As a PhD student I acquire sustenance from the two major food groups: beer and coffee. I also like to pretend I’m an expert in those things, but, really, I’m probably just a snob about them.
But I’m not the only snob about these things. Dallas, clearly, is really into its beer. But a little less obvious is that Dallas appears to love its coffee much the same way — craft and/or local. In fact, the coffee scene in Dallas right now parallels the beer scene about 3-4 years ago: lots and lots of bars and restaurants catering to the craft beer enthusiasts (snobs), with a handful of breweries. We have countless places to get some great local or Texas-based coffee, and we have quite a few roasters: Cultivar, Noble Coyote, Oak Cliff Coffee Roasters, Full City Rooster, Novel, White Rock (and all the ones throughout the rest of the metroplex) with more on the way.

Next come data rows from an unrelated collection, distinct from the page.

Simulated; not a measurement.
{"formula": "Ag4CdSi2S7", "space_group": "Cc", "property": "elastic stiffness", "method": {"name": "r²SCAN, from the stresses under strains of about 1% with the atoms relaxed, at 0 K", "program": "dft", "known_error": "In our tests of r²SCAN on semiconductors and insulators without moments, the bulk modulus was typically 6% from the measured one (167 crystals), and the shear modulus 4%, mostly too high (57)."}, "notes": ["The constants are the independent ones, in Voigt's notation, with x along a and y in the plane of a and b.", "The first three moduli are a polycrystal's, as Hill's means of Reuss's and Voigt's bounds, and they give the sound speeds and the Debye temperature. The hydrostatic bulk modulus is a single crystal's, in the limit of zero pressure. The minimum conductivity is Cahill's estimate of what vibrations alone would carry in the same solid fully disordered, at high temperature, and isn't the crystal's.", "An elastically stable crystal can still have unstable vibrations.", "The remaining notes are on the crystal's structure and ground state.", "r²SCAN puts Cu's and Ag's filled d levels too high, so such a compound's gap is typically 0.6 to 1.1 eV too narrow, and can close."], "structure": {"cell": {"a": 17.219, "b": 6.712, "c": 10.566, "beta": 93.35}, "sites": [["Ag", "4a", 0, 0.1034, 0], ["Ag", "4a", 0.0675, 0.2875, 0.3618], ["Ag", "4a", 0.219, 0.3033, 0.077], ["Ag", "4a", 0.2705, 0.1688, 0.46], ["Cd", "4a", 0.426, 0.1659, 0.1719], ["Si", "4a", 0.1362, 0.1856, 0.7157], ["Si", "4a", 0.3457, 0.3276, 0.7883], ["S", "4a", 0.0475, 0.3237, 0.8185], ["S", "4a", 0.1088, 0.1121, 0.1717], ["S", "4a", 0.1591, 0.3472, 0.5535], ["S", "4a", 0.2416, 0.1769, 0.8528], ["S", "4a", 0.3173, 0.3661, 0.2633], ["S", "4a", 0.3861, 0.1952, 0.6218], ["S", "4a", 0.4312, 0.2795, 0.9381]], "relaxed_in": "r²SCAN", "starting_structure": "a guess, made by putting other elements into another crystal's structure, and relaxing or resizing it with learned potentials"}, "values": {"bulk_modulus_GPa": 51.8, "shear_modulus_GPa": 15.5, "young_modulus_GPa": 42.2, "poisson_ratio": 0.36, "elastically_stable": true, "elastic_constants_GPa": {"C11": 74.3, "C12": 36.6, "C13": 47.4, "C22": 65.5, "C23": 41.2, "C33": 82.7, "C44": 14.2, "C55": 19.0, "C66": 13.6, "C15": 5.3, "C25": -2.5, "C35": 6.9, "C46": 0.4}, "density_g_per_cm3": 4.49, "hydrostatic_bulk_modulus_GPa": 51.0, "bulk_modulus_bounds_GPa": [51.0, 52.5], "shear_modulus_bounds_GPa": [15.1, 15.8], "universal_anisotropy_index": 0.28, "bulk_over_shear_modulus": 3.35, "young_moduli_along_x_y_z_GPa": [42.9, 39.2, 44.1], "linear_compressibilities_along_x_y_z_per_TPa": [6.65, 8.96, 4.0], "longitudinal_sound_speed_km_per_s": 4.01, "transverse_sound_speed_km_per_s": 1.86, "mean_sound_speed_km_per_s": 2.09, "debye_temperature_K": 223, "minimum_lattice_thermal_conductivity_W_per_m_K": 0.55}, "ground_state": {"method": "r²SCAN", "program": "dft", "energy_above_hull_meV_per_atom": 5, "magnetic_order": "none"}, "run_times": {"this_property": ["r²SCAN relaxation in a fixed cell for the elastic constants, 9 runs (28 atoms, 36 k-points): from 41 s (4 steps) to 1.9 min (7 steps) on 16 vCPUs (AMD EPYC), summing to 11 min."]}}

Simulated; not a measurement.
{"formula": "La2YScSe6", "space_group": "P2_1/c", "property": "effective masses", "method": {"name": "r²SCAN+rVV10 without spin–orbit coupling or phonons, as the bare bands' conductivity masses, averaged over each edge's carriers at 300 K", "program": "The DFT code and BoltzTraP2 26.3.1", "known_error": "In our tests against HSE06 with spin–orbit coupling, r²SCAN's mean masses were 8% off for the electrons of 12 semiconductors and 13% off for the holes of nine, which were mostly too light."}, "notes": ["A carrier's mass is the harmonic mean over directions.", "The distance to the next band is the least at one k-point, among the states within 0.1 eV of the edge.", "The remaining notes are on the crystal's structure and ground state.", "The gap in r²SCAN+rVV10 is typically 20 to 30% too narrow, by our tests."], "structure": {"cell": {"a": 6.877, "b": 7.649, "c": 12.235, "beta": 123.53}, "sites": [["La", "4e", 0.2924, 0.1023, 0.752], ["Y", "2a", 0, 0, 0], ["Sc", "2d", 0.5, 0, 0.5], ["Se", "4e", 0.1214, 0.041, 0.2575], ["Se", "4e", 0.2432, 0.6792, 0.0643], ["Se", "4e", 0.3993, 0.1901, 0.0654]], "relaxed_in": "r²SCAN+rVV10", "starting_structure": "a calculated one from the Alexandria database"}, "values": {"electron_mass_mₑ": 1.7, "electron_masses_by_direction_mₑ": {"along b": 1.0, "at 12° from the normal to the ab plane": 2.0, "at 12° from a": 3.4}, "electron_density_of_states_mass_mₑ": 1.8, "effective_density_of_conduction_states_at_300_K_per_cm3": 5.9e+19, "conduction_bottom_at": "Γ", "distance_to_the_next_conduction_band_eV": 0.0, "hole_mass_mₑ": 0.5, "hole_masses_by_direction_mₑ": {"at 7° from the normal to the ab plane": 0.24, "at 7° from a": 1.1, "along b": 1.1}, "hole_density_of_states_mass_mₑ": 0.62, "effective_density_of_valence_states_at_300_K_per_cm3": 1.2e+19, "valence_top_at": "Γ", "distance_to_the_next_valence_band_eV": 0.1}, "ground_state": {"method": "r²SCAN+rVV10", "program": "dft", "energy_above_hull_meV_per_atom": 15, "magnetic_order": "none"}, "run_times": {"this_property": ["r²SCAN+rVV10 single point with band energies, 6 runs (20 atoms, 24 k-points): from 14 s (bands at 33 k-points) to 80 s (bands at 320 k-points) on 16 vCPUs (AMD EPYC), summing to 5.3 min.", "BoltzTraP2, band interpolation and Boltzmann transport (20 atoms, 8 bands, 741 irreducible k-points): 15 s on 4 vCPUs (AMD EPYC).", "Together these used 85 vCPU-minutes."]}}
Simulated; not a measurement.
{"formula": "Ba5Sn2P6", "space_group": "Pbam", "property": "Mössbauer parameters", "of": {"nucleus": "119Sn"}, "method": {"name": "r²SCAN+rVV10", "program": "dft", "known_error": "In our tests its isomer shifts missed 27 measured ones by 0.12 mm/s on average, and its splittings were typically a quarter off, and too large for tin(II)."}, "notes": ["The parameters are for atoms at rest. Velocities are for the γ ray of 23.87 keV. The splitting has the sign of eQVzz, for the excited level's tabulated quadrupole moment Q of −132 mb (Stone, IAEA, INDC(NDS)-0833, 2021).", "The isomer shift is against CaSnO₃ or SnO₂, from the density at the nucleus by a straight line that is fitted to the measured shifts of 27 sites. How well it ranks similar crystals hasn't been tested.", "Spin–orbit coupling is left out, which can move the gradients at and beside Sn. In our tests it moved some heavy elements' by next to nothing, and Bi's in Bi₂Se₃ by over half."], "caution": "The crystal's structure or ground state is in some doubt; see the notes after the results.", "structure": {"cell": {"a": 12.812, "b": 14.532, "c": 4.243}, "sites": [["Ba", "2a", 0, 0, 0], ["Ba", "4g", 0.1182, 0.2385, 0], ["Ba", "4g", 0.1241, 0.5707, 0], ["Sn", "4h", 0.2188, 0.8991, 0.5], ["P", "4g", 0.1426, 0.8128, 0], ["P", "4h", 0.085, 0.3971, 0.5], ["P", "4h", 0.1753, 0.0695, 0.5]], "relaxed_in": "r²SCAN+rVV10", "starting_structure": "a guess, made by putting other elements into another crystal's structure, and relaxing or resizing it with learned potentials"}, "values": {"sites": {"Sn": {"isomer_shift_mm_per_s": 1.59, "quadrupole_splitting_mm_per_s": 0.64, "Vzz_1e21_V_per_m2": -7.26, "asymmetry": 0.58, "Vzz_axis": "at 35° to its shortest bond (to P)"}}}, "ground_state": {"method": "r²SCAN+rVV10", "program": "dft", "energy_above_hull_meV_per_atom": 8, "magnetic_order": "none"}, "notes_on_the_results": {"notes": ["By Löwdin's projections, Sn's valence shell holds 1.21 s and 2.26 p electrons, of which the p orbital along the axis of Vzz holds 0.78 electrons, and the two across it 0.74 each on average. These counts move charge from anions to cations, so they compare only between sites with like neighbours, and to about 0.03 electron. In our tests an imbalance of under 0.2 electron followed the gradient poorly. In a few test crystals an s electron was worth about +3.6 mm/s of shift, and a p electron −0.4.", "The remaining notes are on the crystal's structure and ground state.", "In r²SCAN+rVV10, a gap as narrow as this crystal's is often half the real one, or less."]}, "run_times": {"this_property": ["r²SCAN+rVV10 single point with electric field gradients (26 atoms, 48 k-points): 21 s on 16 vCPUs (AMD EPYC).", "r²SCAN+rVV10 single point (26 atoms, 48 k-points): 29 s on 16 vCPUs (AMD EPYC).", "Together these used 13 vCPU-minutes."]}}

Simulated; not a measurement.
{"formula": "CaSc2Mg3", "space_group": "P4/mmm", "property": "electric field gradients and quadrupole couplings", "method": {"name": "r²SCAN", "program": "dft", "known_error": "In our tests on 74 crystals, none a known magnet or with a U, 83 quadrupole couplings lay typically 10% from the measured ones, but small ones can be far off, and in four salts with nearly degenerate d orbitals Fe's Mössbauer splittings were mostly 1.6 to 3 times too large."}, "notes": ["The gradients are for atoms at rest. Vzz is the tensor's principal value of largest size. A coupling is the size of eQVzz/h, for the isotope's tabulated quadrupole moment Q (Stone, IAEA, INDC(NDS)-0833, 2021). A site's number counts its element's sites in the structure's order.", "The gradients are those of the magnetic state, whose order, uneven filling of the orbitals or slight distortion can give a site a gradient or an asymmetry that the structure's symmetry forbids. Where it makes a site's atoms differ, the largest is given. An NQR line leaves out the hyperfine field of that order, which would split it."], "caution": "Some of these results are doubtful; see the notes after them.", "values": {"sites": {"Ca": {"Vzz_1e21_V_per_m2": -1.24, "asymmetry": 0.0, "isotope": "43Ca", "quadrupole_coupling_size_MHz": 1.22, "highest_NQR_line_MHz": 0.262}, "Sc": {"Vzz_1e21_V_per_m2": 1.06, "asymmetry": 0.0, "Vzz_axis": "along c (towards a neighbouring Sc)", "isotope": "45Sc", "quadrupole_coupling_size_MHz": 5.62, "highest_NQR_line_MHz": 1.21}, "Mg1": {"Vzz_1e21_V_per_m2": 0.16, "asymmetry": 0.0, "isotope": "25Mg", "quadrupole_coupling_size_MHz": 0.753, "highest_NQR_line_MHz": 0.226}, "Mg2": {"Vzz_1e21_V_per_m2": -0.16, "asymmetry": 0.0, "isotope": "25Mg", "quadrupole_coupling_size_MHz": 0.787, "highest_NQR_line_MHz": 0.236}}}, "structure": {"cell": {"a": 3.671, "c": 11.448}, "sites": [["Ca", "1a", 0, 0, 0], ["Sc", "2g", 0, 0, 0.3475], ["Mg", "1d", 0.5, 0.5, 0.5], ["Mg", "2h", 0.5, 0.5, 0.1941]], "relaxed_in": "r²SCAN", "starting_structure": "a calculated one from the Alexandria database"}, "ground_state": {"method": "r²SCAN", "program": "dft", "energy_above_hull_meV_per_atom": 40, "magnetic_order": "antiferromagnetic"}, "notes_on_the_results": {"notes": ["At Ca, Mg1 and Mg2, a coarser mesh of k-points may change the gradient by up to a quarter, or by 0.04 × 10²¹ V/m² where it is small.", "The remaining notes are on the crystal's structure and ground state.", "Only some starts reach its moments, and DFT often gives such a metal moments that the real one lacks, so this one's may not be real."]}, "run_times": {"this_property": ["r²SCAN single point with electric field gradients, 2 runs (12 atoms, spin-polarised): 27 s (576 k-points) and 27 s (392 k-points) on 16 vCPUs (AMD EPYC)."]}}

WHICH MEANS WE HAVE THE CHANCE TO GET NERDY — and statistically determine the best coffee places in Dallas. Like before, I aggregated the ratings from both Facebook and Yelp for all the local/independent coffee shops in Dallas. These primarily exist within the area created by 635, the Tollway, loop 12, and Bishop’s Arts. Let’s take a look:
It wasn’t an easy list to cultivate in part because — we’re a lucky crowd with some great coffee options all through out town.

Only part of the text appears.